The most common kind of thief is the opportunist. An opportunist breaks into a home or business only after seeing that the home holds something he or she wants. They might be driving around, or walking around, and see a nice television through the window, and they’ll then break in if they think it will be easy. So, it stands to reason you can reduce or eliminate opportunist break-ins by eliminating their ability to see into your home. You can do that with a folding door. A solid door obscures their view and keeps you safe. The question remains about which material to choose, though.
In the case of reducing break-ins and providing security, the edge probably goes to aluminium, however, timber doors can be just as safe. Aluminium is naturally a little stronger than some thinner woods, but if you buy timber bi folding patio doors, that are Secured By Design certified, they’ll be just as safe as any metal door. You should only buy doors that bear that seal, as it means they’ve been inspected and deemed secure.
Reducing Heat and Light
When it comes to reducing heat and light getting into your home, aluminium and timber have some differences. They both block 100% of the light from coming into your home, and on that count, they’re even. However, the edge for reducing heat goes to timber. While aluminium is effective at blocking heat transfer, wood is more effective as a material. During the winter, the warmth inside your home will not escape through a timber door, whereas slight amounts of heat might escape through an aluminium door.

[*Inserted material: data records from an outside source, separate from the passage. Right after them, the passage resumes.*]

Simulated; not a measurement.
{"series": "Adsorption of NH3 on fluorinated SiO₂", "what_changes": "its form and face", "about": "These values are gathered from the members' own records, and the series may have further members that aren't given here. A pair of members is compared in the methods that have both. The methods disagree on it if two put it in opposite orders, each by more than any stated margin, and it's otherwise too close to tell if one is within that margin. Signs are counted likewise. A percentage is null where the mean size is within the margin. Agreement between methods doesn't show that they're right.", "quantities": [{"quantity": "adsorption energy, in eV", "methods_and_checks": ["Plane-wave PAW DFT, with one adsorbate in a periodic slab's cell. A learned potential proposed the poses, r²SCAN+rVV10 relaxed the best, and the other functionals took its lowest structure, which they relaxed again on metals and left as it was elsewhere, so another form may be lower in them. Each value is for the lowest structure found in which the adsorbate stays whole, counted from the clean slab and the free adsorbate, and is negative for binding. A member that reacted in every start has no such value, and is missing. Reactions weren't searched for and no barrier was calculated, so a member with no remark on a lower product may be only metastable too. Members can also differ in their cell, as each one's coverage shows, and unlike surfaces in their slab's thickness and in how fully they're ended."], "members": [{"member": "α-quartz SiO₂(0001) with 9.7 F per nm²", "note": "0.7 per nm²; N bonded to the surface's Si at 2.04 Å, hydrogen-bonded; its class is unchecked against measurements", "r²SCAN+rVV10": -0.67, "rev-vdW-DF2": -0.6, "RPBE-D3": -0.48, "HSE06-D3": -0.62, "ωB97M-V": -0.63}, {"member": "α-cristobalite SiO₂(101) with 4.9 F per nm²", "note": "0.6 per nm²; no bond to the surface; its class is unchecked against measurements", "r²SCAN+rVV10": -0.34, "rev-vdW-DF2": -0.28, "RPBE-D3": -0.28, "HSE06-D3": -0.31, "ωB97M-V": -0.33}, {"member": "amorphous SiO₂ with 4.1 F per nm²", "note": "0.7 per nm²; N bonded to the surface's Si at 2.03 Å, hydrogen-bonded; counted from a metastable form of the clean slab; its class is unchecked against measurements", "r²SCAN+rVV10": -0.6, "rev-vdW-DF2": -0.55, "RPBE-D3": -0.45, "HSE06-D3": -0.58, "ωB97M-V": -0.57}], "agreement": {"margin": 0.05, "all methods": {"on_each_member's_sign": {"agree": 3, "disagree": 0}, "on_each_pair's_order": {"agree": 2, "disagree": 0, "too_close_to_tell": 1}}, "rev-vdW-DF2 against r²SCAN+rVV10": {"on_each_member's_sign": {"agree": 3, "disagree": 0}, "on_each_pair's_order": {"agree": 2, "disagree": 0, "too_close_to_tell": 1}, "mean_difference": 0.06, "mean_absolute_difference_as_percent_of_the_mean_size": 11.2, "mean_absolute_difference_in_changes_between_members_as_percent_of_their_mean_size": 6.1}, "RPBE-D3 against r²SCAN+rVV10": {"on_each_member's_sign": {"agree": 3, "disagree": 0}, "on_each_pair's_order": {"agree": 2, "disagree": 0, "too_close_to_tell": 1}, "mean_difference": 0.133, "mean_absolute_difference_as_percent_of_the_mean_size": 24.8, "mean_absolute_difference_in_changes_between_members_as_percent_of_their_mean_size": 39.4}, "HSE06-D3 against r²SCAN+rVV10": {"on_each_member's_sign": {"agree": 3, "disagree": 0}, "on_each_pair's_order": {"agree": 2, "disagree": 0, "too_close_to_tell": 1}, "mean_difference": 0.0333, "mean_absolute_difference_as_percent_of_the_mean_size": 6.2, "mean_absolute_difference_in_changes_between_members_as_percent_of_their_mean_size": 9.1}, "ωB97M-V against r²SCAN+rVV10": {"on_each_member's_sign": {"agree": 3, "disagree": 0}, "on_each_pair's_order": {"agree": 3, "disagree": 0}, "mean_difference": 0.0267, "mean_absolute_difference_as_percent_of_the_mean_size": 5.0, "mean_absolute_difference_in_changes_between_members_as_percent_of_their_mean_size": 9.1}}}]}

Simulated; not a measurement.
{"formula": "Dy2SnS5", "space_group": "Pbam", "property": "band gap", "method": {"name": "HSE06, without phonons or spin–orbit coupling, but for the values that name the coupling", "program": "our DFT code", "known_error": "In our tests on six semiconductors with 4f electrons in the core, HSE06's gap was narrower than the measured one, mostly an edge of absorption, by 0.35 eV on average and by up to 0.6."}, "notes": ["HSE06's band edges were sought on its k-mesh, at points where the ground state's bands lie at or near their edges, and where its own levels pointed to a narrower gap. So a place that symmetry doesn't fix is usually taken from those bands, and is only rough.", "Real 4f levels can lie within the gap, and absorb light below it.", "Coordinates of k are in the reciprocal axes of the conventional cell.", "The remaining notes are on the crystal's structure and ground state.", "Dy is calculated as trivalent, with its 4f electrons held in the core, so their moment and levels are left out. Its PAW file is pslibrary's, regenerated with an added f projector that was set by agreement with VASP.", "The ground state's values with spin–orbit coupling are our DFT code's without it, plus the changes that VASP finds in r²SCAN, since our DFT code can't add it with our PAW files that hold 4f electrons in the core."], "caution": "Some of these results are doubtful; see the notes after them.", "values": {"band_gap_eV": 0.97, "gap_type": "indirect", "valence_top_at": "near k = (0, 0, 0.12)", "conduction_bottom_at": "Γ", "least_direct_gap_eV": 1.03, "least_direct_gap_at": "Γ", "band_gap_with_spin_orbit_eV": 0.97, "least_direct_gap_with_spin_orbit_eV": 1.03}, "structure": {"cell": {"a": 7.737, "b": 11.321, "c": 3.794}, "sites": [["Dy", "4g", 0.0257, 0.3267, 0], ["Sn", "2b", 0, 0, 0.5], ["S", "2d", 0, 0.5, 0.5], ["S", "4g", 0.1681, 0.0978, 0], ["S", "4h", 0.1778, 0.806, 0.5]], "relaxed_in": "r²SCAN", "starting_structure": "a calculated one from the Materials Project"}, "ground_state": {"method": "r²SCAN", "program": "our DFT code", "energy_above_hull_meV_per_atom": 17, "band_gap_eV": 0.51, "band_gap_with_spin_orbit_eV": 0.51, "magnetic_order_without_4f_moments": "none"}, "notes_on_the_results": {"notes": ["At their nearest, the two edges' k-points lie 0.19 Å⁻¹ apart.", "Spin–orbit coupling doesn't change the gap in VASP's r²SCAN on this structure, and so is taken not to change HSE06's. That is only an estimate. The least direct gap with it is estimated in the same way. The coupling can't be added in our DFT code, since our PAW files with 4f electrons in the core are only scalar-relativistic."]}, "run_times": {"this_property": ["Our DFT code, HSE06 single point with band energies (16 atoms, 48 k-points, bands at 1 k-point): 2.1 min on 16 vCPUs (AMD EPYC)."]}}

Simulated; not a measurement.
{"formula": "RbBa2PaO5", "space_group": "Immm", "property": "band gap", "method": {"name": "HSE06, without phonons or spin–orbit coupling, but for the values that name the coupling", "program": "dft", "known_error": "In our three tests on gaps that end in an empty f level, HSE06 without spin–orbit coupling lay 0 to 1.1 eV above the measured optical gap."}, "notes": ["HSE06's band edges were sought on its k-mesh, at points where the ground state's bands lie at or near their edges, and where its own levels pointed to a narrower gap. So a place that symmetry doesn't fix is usually taken from those bands, and is only rough.", "The change that spin–orbit coupling makes to the gap is from HSE06 made self-consistent with it.", "Coordinates of k are in the reciprocal axes of the conventional cell.", "The remaining notes are on the crystal's structure and ground state.", "Few compounds of Pa have been made, so a missing competing phase is likelier than usual."], "values": {"band_gap_eV": 4.47, "gap_type": "indirect", "valence_top_at": "zone-boundary point k = (0, 0, 1)", "conduction_bottom_at": "Γ", "least_direct_gap_eV": 4.69, "least_direct_gap_at": "near k = (0.23, 0, 1)", "band_gap_with_spin_orbit_eV": 4.17, "least_direct_gap_with_spin_orbit_eV": 4.45}, "structure": {"cell": {"a": 4.432, "b": 6.614, "c": 12.456}, "sites": [["Rb", "2a", 0, 0, 0], ["Ba", "4j", 0.5, 0, 0.2739], ["Pa", "2c", 0.5, 0.5, 0], ["O", "2d", 0.5, 0, 0.5], ["O", "8l", 0, 0.2173, 0.3689]], "relaxed_in": "r²SCAN", "starting_structure": "a calculated one from the Alexandria database"}, "ground_state": {"method": "r²SCAN", "program": "dft", "energy_above_hull_meV_per_atom": 11, "band_gap_eV": 3.32, "band_gap_with_spin_orbit_eV": 3.04, "magnetic_order": "none"}, "run_times": {"this_property": ["HSE06 single point with band energies, 2 runs (9 atoms): 37 s (32 k-points, bands at 2 k-points) and 44 s (36 k-points, bands at 5 k-points) on 16 vCPUs (AMD EPYC).", "HSE06+SOC single point with band energies (9 atoms, 32 k-points, bands at 2 k-points): 2.8 min on 16 vCPUs (AMD EPYC).", "Together these used 67 vCPU-minutes."]}}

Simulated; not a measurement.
{"formula": "Sr4ZnGa", "space_group": "P4/mmm", "property": "magnetic ground state among collinear orders", "method": {"name": "r²SCAN+rVV10", "program": "dft", "known_error": "On metals with no moment on V to Ni or in an f shell in our tests, it told rightly whether a magnet has a net moment or is an antiferromagnet in 4 of 7, gave moments to 7 of 18 that have no magnetic order, and made weak magnets' moments several times too large. Its competing phases and elements may have used any of our builds. Put on one zero, their energies agreed within 0.13 meV per atom in nine of ten, but about one magnetic run in fifty ended in another state."}, "notes": ["The moments are spins alone, and a site's is that within a sphere whose radius is about 0.4 of its atom's shortest bond.", "A label such as Sr1 counts that element's sites, in the structure's order.", "The polarisation is averaged over about 0.1 eV."], "caution": "Some of these results are doubtful; see the notes after them.", "structure": {"cell": {"a": 3.915, "c": 14.361}, "sites": [["Sr", "2g", 0, 0, 0.3709], ["Sr", "2h", 0.5, 0.5, 0.1301], ["Zn", "1a", 0, 0, 0], ["Ga", "1d", 0.5, 0.5, 0.5]], "relaxed_in": "r²SCAN+rVV10", "starting_structure": "a calculated one from the Alexandria database"}, "values": {"magnetic_order": "ferromagnetic", "kind_of_order_is_decided_in_this_method": true, "net_moment_μB_per_formula_unit": 0.56, "magnetisation_T": 0.029, "site_moments_μB": {"Sr1": 0.03, "Zn": -0.05, "Ga": 0.09}, "spin_polarisation_at_fermi_level_percent": 5, "list_of_orders": [{"order": "parallel spins", "energy_meV_per_magnetic_atom": -6.7}, {"order": "no moments", "energy_meV_per_magnetic_atom": 0}]}, "ground_state": {"method": "r²SCAN+rVV10", "program": "dft", "energy_above_hull_meV_per_atom": 18}, "notes_on_the_results": {"notes": ["By their coarse meshes of k-points, the list's energies can be several meV off.", "DFT often gives a metal weak moments that the real one lacks, so this one's may not be real.", "This is the lowest state found from five collinear starts. The list's distances and energies, per Zn, are from rougher runs with fewer k-points, on the structure relaxed from parallel spins. With the two compared states relaxed and with the full k-points, the best other state lies 5.6 meV per Zn higher. Most of the moment lies outside the spheres of the atoms that count as magnetic, so these energies aren't couplings between those atoms' spins."]}}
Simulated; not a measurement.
{"formula": "HfCr2", "space_group": "Fd-3m", "property": "orbital make-up of the electronic states", "method": {"name": "r²SCAN, with Löwdin's projections of the states", "program": "our DFT code", "known_error": "In our tests on 61 crystals, our DFT code and VASP agreed within 0.05 eV on a centre and 1 point on a share nine times in ten, but another choice of orbitals often changes a share by 10 to 60% of itself, and typically moves a centre by 0.1 eV, or by 0.3 for an early metal's d and 0.7 for a metal's p."}, "notes": ["Our DFT code projects the states on free atoms' orbitals, made orthogonal by Löwdin's method, and our own script averages over energy, so counts and shares are approximate.", "A shell's centre is the mean energy of the middle 80% of its filled states, over all its element's atoms, and its marks are the means around their 10% and 90% points. Its count includes its share of the bonds, so a formally empty shell has one too.", "Energies are from the Fermi level, and states are counted down to −17 eV. A shell may have gaps between its marks, so its centre is a mean and needn't be a level. Weight in a distant band can pull a mark far out, and the centre too.", "Densities of states are of both spins, and are converged to about 5%, except beside narrow peaks and in dips. Those at the Fermi level are averaged over about 0.1 eV, so beside a steep edge they take in its tail.", "The rest of the states lies in shells that aren't named, such as most elements' outer s, or in no orbital, as between the atoms. Most metals' empty p shells aren't projected on, so their neighbours' counts and shares take in part of that weight.", "These states are calculated without spin–orbit coupling, which would split Hf 5d.", "The remaining notes are on the crystal's structure and ground state.", "r²SCAN puts the magnetic metals Cr, Fe and Co too low in energy beside many of their compounds, so one that has been made can seem unstable, most of all where that element is among its competing phases.", "r²SCAN can give a metal moments that are too large, or that the real one lacks, and can choose the wrong order."], "caution": "The crystal's structure or ground state is in some doubt; see the notes after the results.", "values": {"filled_shells": {"Hf 5d": {"electrons_per_atom": 3.1, "centre_eV": -1.63, "lower_mark_eV": -3.6, "upper_mark_eV": -0.3}, "Cr 3d": {"electrons_per_atom": 5.1, "centre_eV": -1.76, "lower_mark_eV": -3.3, "upper_mark_eV": -0.5}}, "states_at_the_fermi_level_per_eV_per_atom": 0.43, "mean_states_per_eV_per_atom_in_ranges_from_the_fermi_level": {"−1.5 to 0 eV": 1.36, "−0.3 to 0 eV": 1.03, "0 to 0.3 eV": 0.39, "0 to 1.5 eV": 0.9}, "shares_at_the_fermi_level_percent": {"Cr 3d": 56, "Hf 5d": 31, "the rest": 13}, "states_at_the_fermi_level_per_eV_per_atom_of_its_element": {"Hf 5d": 0.4, "Cr 3d": 0.36}}, "structure": {"origin_choice": 2, "cell": {"a": 7.224}, "sites": [["Hf", "8a", 0.125, 0.125, 0.125], ["Cr", "16d", 0.5, 0.5, 0.5]], "relaxed_in": "r²SCAN", "starting_structure": "a calculated one from the Materials Project"}, "ground_state": {"method": "r²SCAN", "program": "our DFT code", "energy_above_hull_meV_per_atom": 85, "magnetic_order": "antiferromagnetic"}, "notes_on_the_results": {"notes": ["Within 1.5 eV of the Fermi level the density of states, per eV and atom and averaged over about 0.1 eV, is highest (1.94) at the lower end of that range. Within 1.5 eV of the Fermi level it is lowest (0.34) at +0.10 eV.", "The remaining notes are on the crystal's structure and ground state.", "In its magnetic order, a distortion strains the crystal by up to 2.7% and shifts atoms by up to 0.03 Å, which is averaged out in the structure that is given."]}, "run_times": {"this_property": ["Our DFT code, r²SCAN single point with density of states (12 atoms, 245 k-points, 1,521-point k-mesh for the density of states, spin-polarised): 45 s on 16 vCPUs (AMD EPYC)."]}}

If the door you choose has timber or aluminium frames and glass inserts, they are about the same. The emphasis will be on the heat transfer of the glass. Aluminium might actually have the edge, although it does not insulate quite as well, it does not respond to heat and humidity as readily either. After years and years, timber might come to a point where the glass does not fit in it quite as flush. That tiny bit of space can undermine the heat transfer aspects of the wood. Aluminium will always fit.
The choice between aluminium and timber is largely one of aesthetic preference. Choosing a quality supplier is much more important.